Data Practices and Documentation

This project draws on multiple forms of data, including archival records from the Leeds General Infirmary Nurse Training Register (1856–1888), structured datasets organised in Google Sheets, and publicly available Reddit discussions. These sources required different approaches to data preparation due to variations in format, completeness, and reliability.

The archival register contained handwritten and partially legible entries, which were digitised and organised into structured datasets for analysis. This involved transcribing records, standardising categories, and managing incomplete or ambiguous entries. In many cases, missing or unclear data points were retained as meaningful indicators of historical record limitations rather than being removed.

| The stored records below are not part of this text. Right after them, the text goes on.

Approximate values: calculated results with some random noise added.

The approximate DFT-HSE06 data give the binding energy (positive if they attract) (between neutral defects) for the Al_Hf–Ti_Hf complex in monoclinic HfO2 (P2_1/c) as about 0.07 eV.
With exchange and correlation described by approximate DFT-r2SCAN, the binding energy (positive if they attract) (N_O(+1) + Si_La(+1) → N_O–Si_La(+2)) for N on O's site next to Si on La's site in hexagonal La2O3 (P-3m1) (remark: the host may rearrange around N_O(+1)) is 0.33 eV.
According to approximate r2SCAN+rVV10 with HSE06 band edges, the conduction offset (film less substrate) for P63/mmc LaSeF(0001) on I4/mmm Sr4P2O(101) equals -0.94 eV.
With exchange and correlation described by approximate DFT-r2SCAN, the lowest energy found relative to the nearest pair (charge 0, 4.2 Å apart) for the F_O–N_O complex in baddeleyite (ZrO2) is -0.02 eV.
Estimated segregation energy (from the interior of Si0.5Ge0.5) for Na as an interstitial at the interface of Si0.5Ge0.5 on Si(111) (1.95×10¹⁴ per cm²) (remark: the alloy is an ordered stand-in) (approximate DFT-HSE06): about 0.00 eV.
Approximate PBE0 puts the transition level above valence band (+1/0) for a Li_Mg center in Mg1 O1 at about 0.29 eV.
Checked the approximate DFT-r2SCAN free energy of segregation to grain boundaries for the Ti(Br) alloy at 750 K and got about -0.99 eV.
The approximate DFT-HSE06 data give the transition level above valence band (+1/0) for the N_Si–Zn_Si complex in Si (remark: at or just beyond a band edge in HSE06) as 0.06 eV.
For reference, the approximate DFT-HSE06 metastable transition level below conduction band (0/-1) for the Ti_Si–O_i complex in 4H-SiC (P6_3mc) is about 0.33 eV.
The predicted partition energy (inside Al0.25Ga0.75N less inside GaN) for S in place of N at the interface of Al0.25Ga0.75N on GaN(0001) (2.85×10¹⁴ per cm²), using approximate DFT-r2SCAN, is about -0.10 eV.
For Si0.375Ge0.625/Si on Si(001), the approximate HSE06 with spin–orbit coupling electron barrier from the first layer into the second is -0.37 eV.
Estimates for ideal, clean interfaces

surrogate r²SCAN+rVV10 predicts that Pnma Ru2Si(001) on Fm-3m Co2MnGa(100) has a work of separation of 4.61 J m-2.
surrogate r²SCAN+rVV10 gives Fm-3m Pd(100) on Fd-3m Si(110) (remark: this method failed a lab check: work of separation) a work of separation of 4.7 J m-2.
These calculated values have been blurred a little, so none is exact

With approximate HSE06, we obtain for N in place of one O atom paired with a H_i interstitial in polar orthorhombic HfO2 (space group Pca21) a binding energy (positive if they attract) (N_O(-1) + H_i(+1) → N_O–H_i(0)) of 0.93 eV.
With approximate HSE06, we obtain for the F_N-Fe_Ga complex in wurtzite GaN (space group P63mc) a Fermi-level-dependent binding energy at the valence band's top of -0.18 eV.
With approximate HSE06, we obtain for a W atom occupying a Hf site beside substitutional La on the Hf sublattice in Hf0.5Zr0.5O2 in hafnia's polar orthorhombic form, with Hf and Zr in alternate (001) planes a transition level for +2/+1 relative to the VBM of 0.73 eV.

Estimated by a model fitted to DFT

formula  space group  case  method  result
cuprite (Cu2O)  -  Co_i-F_i pair  ML-estimated HSE06  binding energy (positive if they attract) (Fermi level at the conduction band's bottom) 0.34 eV
wurtzite BeO  P63mc  nearest-neighbour configuration of Na on the Be sublattice and As on the O sublattice  ML-predicted HSE06  binding energy of the neutral pair 3.38 eV
zinc-blende InP  -  F_P substitutional defect next to the Na_i defect  surrogate HSE06  binding energy (positive if they attract) (between neutral defects) 0.54 eV
monoclinic HfO2  P21/c  complex of Nb substituting for Hf and Ti replacing a Hf atom  ML-HSE06  pair binding energy (Nb_Hf(0) + Ti_Hf(-1) → Nb_Hf–Ti_Hf(-1)) 0.09 eV
hexagonal GaN  -  one F atom in place of a host N atom next to an extra Na atom between lattice sites  ML-estimated HSE06  binding energy (Fermi level at mid-gap) -1 eV
cubic GaAs  -  Cd substituting for Ga next to Mo at a Ga site  estimated HSE06  energy released by the reaction Cd_Ga(-1) + Mo_Ga(0) → Cd_Ga–Mo_Ga(-1) 0.09 eV
β-Ga2O3  -  As on the Ga site next to substitutional Ti on the Ga sublattice  ML-estimated HSE06  pair binding energy for a Fermi level at mid-gap -0.59 eV
hexagonal La2O3  -  P on the La sublattice next to an interstitial Ni atom  ML-HSE06  binding energy in the neutral charge state 1.2 eV
InGaZnO4  P2/m  interstitial H beside substitutional Ti on the Zn sublattice, an ordered alloy  ML-estimated HSE06  equilibrium binding energy at mid-gap -0.58 eV
rhombohedral LaAlO3  R-3c  substitutional Ti on the La sublattice next to Zn on the Al site  ML-predicted HSE06  binding energy for E_F pinned at mid-gap 0.44 eV
litharge-type SnO  -  La_Sn-N_O complex  ML-predicted HSE06  fixed-charge binding energy for La_Sn(+1) + N_O(-1) → La_Sn–N_O(0) 0.36 eV
hexagonal BN  -  nearest-neighbour configuration of interstitial Ni and Ca substituting for B  estimated HSE06  complex binding energy, Ca_B(+1) + Ni_i(+1) → Ca_B–Ni_i(+2) 1.22 eV
3C-SiC  -  Cl substituting for C paired with a S atom occupying a C site  surrogate HSE06  binding energy (positive if they attract) (Cl_C(+2) + S_C(+2) → Cl_C–S_C(+4)) -1.71 eV
wurtzite ZnO  P63mc  nearest-neighbor pair of Cl on the O site and C substituting for O  ML-HSE06  fixed-charge binding energy (q = +1) 0.23 eV
silicon  -  Be_i interstitial beside Zn replacing a Si atom  ML-estimated HSE06  E_B (neutral) 2.4 eV
Hf0.5Zr0.5O2 in hafnia's polar orthorhombic form, with Hf and Zr in alternate (001) planes  -  substitutional silicon on the zirconium sublattice beside substitutional rhenium on the zirconium sublattice  ML-predicted HSE06  pair binding energy (Re_Zr(+2) + Si_Zr(0) → Re_Zr–Si_Zr(+2)) 0.46 eV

All results below come from a machine-learned surrogate that estimates what the named method would give; none is a calculation or measurement. Some random noise has been added.

If ML-r2SCAN+rVV10 is used for TiAl(101) deposited over zirconium impurities at 7.8e14 cm⁻² on TaN-terminated Ta2N(11-21) (remark: this method has passed no lab check, and failed one on pairs that react), the resulting work of adhesion (energy per area to part the interface into relaxed surfaces, leaving the impurity where the energy is lower) is 2.98 J/m2.
The table lists the ML-DFT (r2SCAN) bulk-to-interface segregation energy for the Cl_i defect placed at the Y-on-Si(001) interface (remark: an idealized interface) as about -6.46 eV.
The value we adopt for the ML-r2SCAN+rVV10 work of separation after relaxation of Sr-terminated SrHfO3(101) covered first with a sheet density of 1.2e15 boron atoms per cm² and then with Mo(110) (remark: this method failed a lab check: a work of adhesion's change between two substrates) is about 2.0 J/m2.
Result for germanium on the Si sublattice at the Si(001) face beneath a layer of Ta2AlC (remark: an idealized interface), ML-DFT (r2SCAN) level, dopant segregation energy (positive if the dopant prefers the semiconductor interior to every interface site): about 0.20 eV.
With the ML-hybrid DFT (HSE06) functional, the binding energy (positive if they attract) (between neutral defects) for vanadium in an interstitial position neighboring a substitutional arsenic dopant in Si works out to 0.28 eV.
The ML-DFT (r2SCAN) result for the segregation energy (final minus initial energy as the dopant leaves the semiconductor interior for the best interface site) of tin on the Ge sublattice at the junction of Pb and Ge(001) (remark: an idealized interface) is about -0.7 eV.
If ML-hybrid DFT (HSE06) is used for the complex formed when the fluorine interstitial joins a cluster of four Se substituted next to a vacancy in elemental silicon (Si) (remark: all defects neutral), the resulting interstitial trapping energy is 1.5 eV.

Machine-learning estimates, not calculations

AlAs(110) (F-43m) covered by Ag(110) (Fm-3m) / ML-predicted r²SCAN+rVV10 (remark: this method failed a lab check: work of separation) / ideal work of separation: 1.16 J/m^2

Surrogate-model predictions

Formula  Space group  System  Theory  Remark  Result
polar orthorhombic HfO2  -  Ti_Hf-Hf_i complex  ML-predicted HSE06  shallow levels aren't counted  ε(+1/0) above the valence band maximum 4.57 eV
zircon-type ZrSiO4  -  B-on-Si substitution paired with one Ba atom in place of a host Si atom at nearest-neighbour distance  ML-estimated HSE06  -  neutral-state association energy 1.82 eV
4H-SiC  P63mc  1NN complex of the As-on-Si substitution with N substituting for Si  surrogate HSE06  -  binding energy (positive if they attract) (As_Si(+1) + N_Si(+1) → As_Si–N_Si(+2)) -0.33 eV
diamond cubic Si  Fd-3m  interstitial Cr next to interstitial Na  surrogate HSE06  shallow levels aren't counted  transition level above valence band (+2/+1) 0.66 eV
β-Ga2O3  -  extra, interstitial nitrogen atom beside a calcium atom occupying a gallium site  ML-HSE06  shallow levels aren't counted  E(+2/+1) − E_VBM 0.47 eV
β-Si3N4  -  Na_Si-Sn_Si pair  estimated HSE06  -  pair binding energy for a Fermi level at the valence band's top 0.39 eV
wurtzite AlN  -  nearest-neighbour pair of La occupying one Al site and Sc on the Al sublattice  ML-predicted HSE06  -  binding energy (positive if they attract) (La_Al(+1) + Sc_Al(0) → La_Al–Sc_Al(+1)) 0.08 eV
bixbyite In2O3  Ia-3  1NN complex of Ca substituting for In with interstitial H  estimated HSE06  -  neutral complex dissociation energy 2.73 eV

Estimates for ideal, clean interfaces

orthorhombic Ti₆Ge₅(011)/orthorhombic CsPbBr₃(010) interface
functional: ML-predicted r2SCAN+rVV10
remark: this method failed a lab check: work of separation
work of separation: 1.3 J m⁻²

hexagonal Tm(101̄0)/tetragonal Mo₂B(001) interface
functional: ML-predicted r2SCAN+rVV10
work of separation: 3.7 J m⁻²

cubic FeNi₃(111)/cubic InP(111)A interface
functional: ML-predicted r2SCAN+rVV10
remark: this method failed a lab check: work of separation
work of separation: 2.6 J m⁻²

I41/amd Sn(100) on C2/m NbSb2(20-1)
functional: ML-predicted r2SCAN+rVV10
work of separation: 1.3 J m⁻²

cubic DyH₂(110)/AuCu3-type TmIn₃(110) interface
functional: ML-predicted r2SCAN+rVV10
work of separation: 1.5 J m⁻²

P63/mmc Ru(10-10) on F-43m CdTe(110)
functional: ML-predicted r2SCAN+rVV10
remark: this method failed a lab check: work of separation
work of separation: 1.9 J m⁻²

tetragonal Nb₄N₅(100)/tetragonal CrO₂(100) interface
functional: ML-predicted r2SCAN+rVV10
work of separation: 2.4 J m⁻²

Pm-3m VTc(110) on Fm-3m ScB12(110)
functional: ML-predicted r2SCAN+rVV10
work of separation: 5.4 J m⁻²

Zn(0001) on rock salt-structured CaO(001)
functional: ML-predicted r2SCAN+rVV10
remark: this method failed a lab check: a work of adhesion's change between two substrates
work of separation: 0.8 J m⁻²

tetragonal CsN₃(100)/A-type Nd₂O₃(0001) interface
functional: ML-predicted r2SCAN+rVV10
work of separation: 0.7 J m⁻²

P-3m1 SiTe2(0001) on Cc Cu2GeSe3(010)
functional: ML-predicted r2SCAN+rVV10
remark: this method failed a lab check: work of separation
work of separation: 0.3 J m⁻²

tetragonal Ba₂Nb₅O₉(001)/cubic CuI(110) interface
functional: ML-predicted r2SCAN+rVV10
remark: this method failed a lab check: work of separation
work of separation: 0.7 J m⁻²

tetragonal BaTe₃(100)/tetragonal AgAuF₄(112) interface
functional: ML-predicted r2SCAN+rVV10
work of separation: 1.1 J m⁻²

hcp Er(0001)/A15 Nb₃Au(100) interface
functional: ML-predicted r2SCAN+rVV10
work of separation: 3.4 J m⁻²

Pm-3m SrTiO3(110) on Fm-3m K2Te(110)
functional: ML-predicted r2SCAN+rVV10
work of separation: 0.8 J m⁻²

Pnma IrGe(001) on Pnma Ir3Si4(100)
functional: ML-predicted r2SCAN+rVV10
work of separation: 3.8 J m⁻²

WC-type ZrTe(112̄0)/MAX-phase Zr₂InN(101̄0) interface
functional: ML-predicted r2SCAN+rVV10
work of separation: 1.3 J m⁻²

cubic NdB₆(111)/hexagonal Hf₂S(101̄0) interface
functional: ML-predicted r2SCAN+rVV10
work of separation: 1.6 J m⁻²

P63/mmc Ho(0001) on Pm-3m VIr3(110)
functional: ML-predicted r2SCAN+rVV10
work of separation: 5 J m⁻²

I4/mmm WSi2(101) on R-3m RbErS2(10-14)
functional: ML-predicted r2SCAN+rVV10
remark: this method failed a lab check: work of separation
work of separation: 0.8 J m⁻²

Pa-3 RuSe2(100) on Pa-3 PtAs2(100)
functional: ML-predicted r2SCAN+rVV10
work of separation: 2 J m⁻²

tetragonal Nb₅Si₃(101)/tetragonal MoO₂(101) interface
functional: ML-predicted r2SCAN+rVV10
work of separation: 3.5 J m⁻²

I4/m Nb5Se4(110) on P63/mmc AuSn(10-10)
functional: ML-predicted r2SCAN+rVV10
work of separation: 1 J m⁻²

monoclinic HfTe₃(001)/monoclinic Ba₂Bi₂O₅(011) interface
functional: ML-predicted r2SCAN+rVV10
remark: this method failed a lab check: work of separation
work of separation: 0.4 J m⁻²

Surrogate-model predictions

{"compound": "P6/mmm SrPd5(0001) on R-3c GaF3(01-12)", "method": "ML-estimated r²SCAN+rVV10", "remark": "this method failed a lab check: work of separation", "interface separation energy [J m-2]": 0.9}
{"compound": "P6/mmm YCu5(11-21) on Pm-3m MgPd(110)", "method": "ML-estimated r²SCAN+rVV10", "interface separation energy [J m-2]": 2.5}
{"compound": "Ti2GaN (0001)/InP (110)", "method": "ML-estimated r²SCAN+rVV10", "remark": "this method failed a lab check: work of separation", "interface separation energy [J m-2]": 3}
{"compound": "TbZn (111)/PdHg (101)", "method": "ML-estimated r²SCAN+rVV10", "interface separation energy [J m-2]": 2.6}
{"compound": "Fddd TiSi2(111) on P6/mmm YCo5(10-10)", "method": "ML-estimated r²SCAN+rVV10", "interface separation energy [J m-2]": 3.9}
{"compound": "P63/mmc Ti3SiC2(0001) on Pm-3m HfIr3(111)", "method": "ML-estimated r²SCAN+rVV10", "interface separation energy [J m-2]": 5}
{"compound": "InBO3 (10-11)/ScNbO4 (010)", "method": "ML-estimated r²SCAN+rVV10", "interface separation energy [J m-2]": 1.3}
{"compound": "TiGa3 (001)/TiSe (10-10)", "method": "ML-estimated r²SCAN+rVV10", "interface separation energy [J m-2]": 1.5}
{"compound": "Mo2B (211)/bcc W (110)", "method": "ML-estimated r²SCAN+rVV10", "interface separation energy [J m-2]": 5.9}
{"compound": "Cu (001) on a VSi2 (11−21) (C40 structure) substrate", "method": "ML-estimated r²SCAN+rVV10", "remark": "this method has passed no lab check, and failed one on pairs that react", "work of interfacial separation per unit area [J m-2]": 3.1}
{"compound": "tetragonal HfO2 (100)/cubic C (100)", "method": "ML-estimated r²SCAN+rVV10", "interface separation energy [J m-2]": 1.4}
{"compound": "CrSb (0001)/BiPO4 (0001)", "method": "ML-estimated r²SCAN+rVV10", "remark": "this method failed a lab check: work of separation", "interface separation energy [J m-2]": 1.7}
Surrogate-model predictions

We ran ML-estimated r²SCAN+rVV10 on P63/mmc AuSn(0001) on I41/amd CaCrO4(100) (remark: this method failed a lab check: work of separation) and found that its interfacial work of separation is 0.48 J/m².
When cubic ScPd3(111) on hexagonal LiO(0001) is calculated with ML-estimated r²SCAN+rVV10 (remark: this method failed a lab check: work of separation), the interfacial work of separation is 2.23 J/m².
When C49 ZrSi2(010) on orthorhombic Sr2Ge(001) is calculated with ML-estimated r²SCAN+rVV10 (remark: this method failed a lab check: work of separation), the interfacial work of separation is 1.83 J/m².
When Cmcm Pd3S(111) on Im-3m Li(110) is calculated with ML-estimated r²SCAN+rVV10, the interfacial work of separation is 2.7 J/m².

The Reddit dataset was collected through manual scraping of publicly available discussion threads and then cleaned to remove personally identifiable information. This process required balancing data usability with ethical considerations, particularly in relation to privacy and anonymisation.

Once structured, the datasets were organised in tabular formats to enable comparison across historical and contemporary sources. These datasets were then used to generate visualisations and support interactive storytelling outputs, ensuring that fragmented and heterogeneous data could be interpreted in a coherent and accessible way.

Across this process, data handling was not treated as a purely technical step, but as part of the analytical workflow, where decisions about inclusion, structure, and omission directly shaped how the material could be interpreted.